V. McMurry to Shivers, January 10, 1955
Allan Shivers' term was marked by thorny controversies that stirred painful emotions. This note from a constituent typifies attitudes towards two issues that dominated Shivers' time in office: federal orders to desegregate the public schools, and the battle over the Tidelands.
After emancipation, African American Texans experienced legal segregation in the form of an elaborate system of "black codes," often enforced by violence. An informal but no less real segregation was also enforced against Tejanos. Schools, churches, public places such as restaurants and theaters, and residential districts were all segregated by race and nationality. Many higher-paying jobs were not open to blacks or Latinos, and they were usually forced to work in menial jobs in areas such as housekeeping, fieldwork, and construction.

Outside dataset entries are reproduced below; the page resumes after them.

Within r2SCAN meta-GGA, NdIrInGa4 (P4/mmm, #123) (remark: doubtful: it includes the strain energy of another functional's geometry) is found to have an E_f of -0.17 eV per atom.
CH3Cl (Cmc21, #36) (at 1.5 GPa) was studied in r2SCAN0, where its calculated minimum direct band gap equals 8.413 eV.
Within DFT (PBEsol), VCr2GaO6 (R3, #146) (remark: not the ground state) is found to have a cell volume per atom of 9.7 Å^3/atom.
Ba3RhC3N3 (P63/m) (at 4 GPa) was studied in r2SCAN meta-GGA, where its relative change in volume ΔV/V0 equals -6.369 %.
CdSnAs2 (Cm) (on the lattice of HgSnAs2) was studied in HSEsol, where its N(E) within ~0.2 eV of EF equals 0.066 states/eV per atom.
Within HSE06 hybrid DFT, Ti3N4 (Pnma) (on the lattice of Zr3N4) (remark: doubtful: a control may not isolate what it is meant to, or may not be quite as described) is found to have a calculated minimum direct band gap of 1.969 eV.
Within HSE06 hybrid DFT, Ba3PbO4 (Cmmm, #65) is found to have an E_f of -2.12 eV per atom.
Pu2SOF2 (I222, #23) was studied in r2SCAN meta-GGA, where its total magnetic moment per atom equals 1.67 μB/atom.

Calculated properties

Compound; Symmetry; Method; Result
orthorhombic SZO; #74; r2SCAN; electron effective mass 0.66 electron masses
Hf2V3W; R-3m; r2SCAN; "reflectance (450 nm) 62 %; reflectance (550 nm) 63 %; reflectance (633 nm) 58 %; reflectance (650 nm) 57 %"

After World War II, the civil-rights movement began in earnest, and one of the first bastions of segregation to fall was education. In Texas, African Americans and Tejanos faced glaring inequalities. Their schools were poorly financed, inadequately staffed, housed in substandard buildings, and stocked with cast-off books, desks, and other equipment. Higher education provided the activists with their first victory when in 1950, the United States Supreme Court mandated that the University of Texas law school admit black students. But nothing sent shockwaves through the system of segregation like the landmark decision of Brown v. Board of Education in 1954, when the Supreme Court mandated desegregation of the public schools.

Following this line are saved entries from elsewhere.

compound	space group	case	method	remark	result
tetragonal HfTa2WO10	P4mm	sheared by +3.6% between the [110] and [001] axes	PBEsol	-	frequency of the lowest Γ-point optical mode (negative values denote imaginary frequencies) 28.62 1/cm
cubic zinc hexafluorotitanate	Fm-3m	under biaxial strain of +1.5% in the (001) plane	r²SCAN	without LO-TO splitting	ω_max(Γ) 664 1/cm
In4AlSb5	I-4m2	-	MACE-MPA-0+D3(BJ) (machine-learned potential)	-	Voigt–Reuss–Hill shear modulus 18.46 GPa; Hill-averaged Young's modulus 48.98 GPa; C11 79.09 GPa; C12 22.17 GPa; C13 40.37 GPa; C33 60.22 GPa
Sc2InAl2N5	R-3m	at 8 GPa	PBEsol	-	V/N 10.0 A^3/atom
trigonal GeGaSbSe	P3m1	-	SevenNet-l3i5+D3(BJ) (machine-learned potential)	-	frequency of the lowest Γ-point optical mode (negative values denote imaginary frequencies) 41.01 1/cm
monoclinic Sr4AsSbBr2	P2/m	-	r²SCAN	-	V/N 35.2 A^3/atom
rhombohedral Y2InO	R-3m	-	PBEsol	-	compression modulus 92 GPa
cubic CrNi5	F-43m	-	HSE06	not the ground state	theoretical energy band gap 0.00 eV
Sc2AuGa3	P3m1	-	r²SCAN	-	a-axis lattice constant 4.324 Å; c-axis lattice parameter 6.775 Å; ρ 7.508 g/cm³; mean nearest-neighbor separation 2.661 Å
orthorhombic HfZr2O	Cmmm	-	MACE-MPA-0 (machine-learned potential)	-	compression modulus 165 GPa
rhombohedral BaZn2Ni	R3m	-	LDA	-	theoretical energy band gap 0.00 eV
tetragonal Au2HgGeTe4	I-42m	uniaxial strain ε = -1% along [100]	r²SCAN	without LO-TO splitting	ω_max(Γ) 207 1/cm
monoclinic Ac4N2O2BrCl	Cm	-	r2SCAN+D3(BJ)-ATM	doubtful: it includes the strain energy of another functional's geometry	energy of mixing ΔE_mix (reference states: Ac2NOCl and Ac2NOBr, both in space group P3m1) 3.962 meV/atom
rhombohedral AlB4N4P	R3m	sheared by +2.4% between the [11-20] and [1-100] axes	HISS	doubtful	theoretical energy band gap 0.74 eV
cubic MnSnF6	Fm-3m	-	r²SCAN	not the ground state; doubtful: two programs disagree under PBEsol	theoretical energy band gap 1.91 eV
monoclinic TaTiMo2	C2/m	-	SevenNet-0 (machine-learned potential)	-	frequency of the lowest Γ-point optical mode (negative values denote imaginary frequencies) 78.17 1/cm
rhombohedral CdAt2	R-3m	-	rVV10	-	E_f -0.60 eV per atom
orthorhombic Zn3Y6Al2In	Immm	-	r²SCAN	-	frequency of the lowest Γ-point optical mode (negative values denote imaginary frequencies) 47.09 1/cm
hexagonal RbZnSb	P-6m2	-	PET-MAD-S 1.6 (machine-learned potential)	-	compression modulus 27 GPa
orthorhombic NaLi2O9	Imm2	-	r²SCAN	-	V/N 10.4 A^3/atom
tetragonal BeHg2Zn2Se5	I-4m2	-	PBEsol	-	hole effective mass (harmonic mean over directions) 0.110 mₑ; Voigt–Reuss–Hill shear modulus 23.67 GPa; Hill-averaged Young's modulus 62.92 GPa; C11 96.50 GPa; C12 32.74 GPa
stannite copper zinc germanium selenide	-	sheared by +5.4% between the [001] and [100] axes	LDA	-	strain-induced change in total energy 8.169 meV/atom; shearing stress 2.338 GPa
tetragonal LaPtSi	I4_1md	under biaxial strain of -1.5% in the (001) plane	PET-OMat-S (machine-learned potential)	-	frequency of the lowest Γ-point optical mode (negative values denote imaginary frequencies) 67.43 1/cm
trigonal Zr2N	P-3m1	-	HSEsol	-	theoretical energy band gap 0.00 eV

Governor Shivers was a stauch advocate of states rights, and believed that Texas should resist any federal attempts to integrate the public schools. Many white Texans agreed with him, and his mailbag was flooded with letters, many of them unprintable, opposing integration. In 1956, the Mansfield school district near Fort Worth was the first in Texas to be ordered to desegregate. An angry mob prevented three black students from entering the high school. Shivers ordered the Texas Rangers to the town to protect the mob and prevent the students from attending school. The Eisenhower administration, in the middle of a reelection campaign, did not intervene. Shivers' example inspired Arkansas Governor Orval Faubus the next year in his resistance to the desegregation of Central High in Little Rock. In that case, the federal government sent in the Army and enforced the law of the land. In the years that followed, many Texas school districts willingly desegregated, but others held out until 1965, when the federal government threatened to withdraw funds.
Shivers is perhaps best remembered for another states-rights issue, the fight for the Tidelands. The Tidelands controversy involved the title to 2.4 million acres of submerged lands in the Gulf of Mexico between low tide and three leagues (10.35 miles) from shore. Texas had reserved this land when it became a state in 1845, and its ownership of the land was recognized by the United States in the annexation treaty. When oil was discovered in the Gulf, the federal government moved to seize the Tidelands of Texas, as well as those of California and other oil-producing states.
The case became the most serious conflict between the states and the federal government since the Civil War. The Tidelands conflict dominated Texas headlines in the late 1940s and early 1950s, particularly because the Tidelands were a source of dedicated revenue for the public schools. The controversy raged in the courts and in Congress for years. The Tidelands were the major issue for Texas in the 1952 presidential campaign and were key to Governor Shivers' historic decision to break with the Democratic party and support Dwight Eisenhower for president. On May 22, 1953, President Eisenhower signed a bill that restored the Tidelands to the states.
V. McMurry to Shivers, January 10, 1955, Records of Allan Shivers, Texas Office of the Governor, Archives and Information Services Division, Texas State Library and Archives Commission.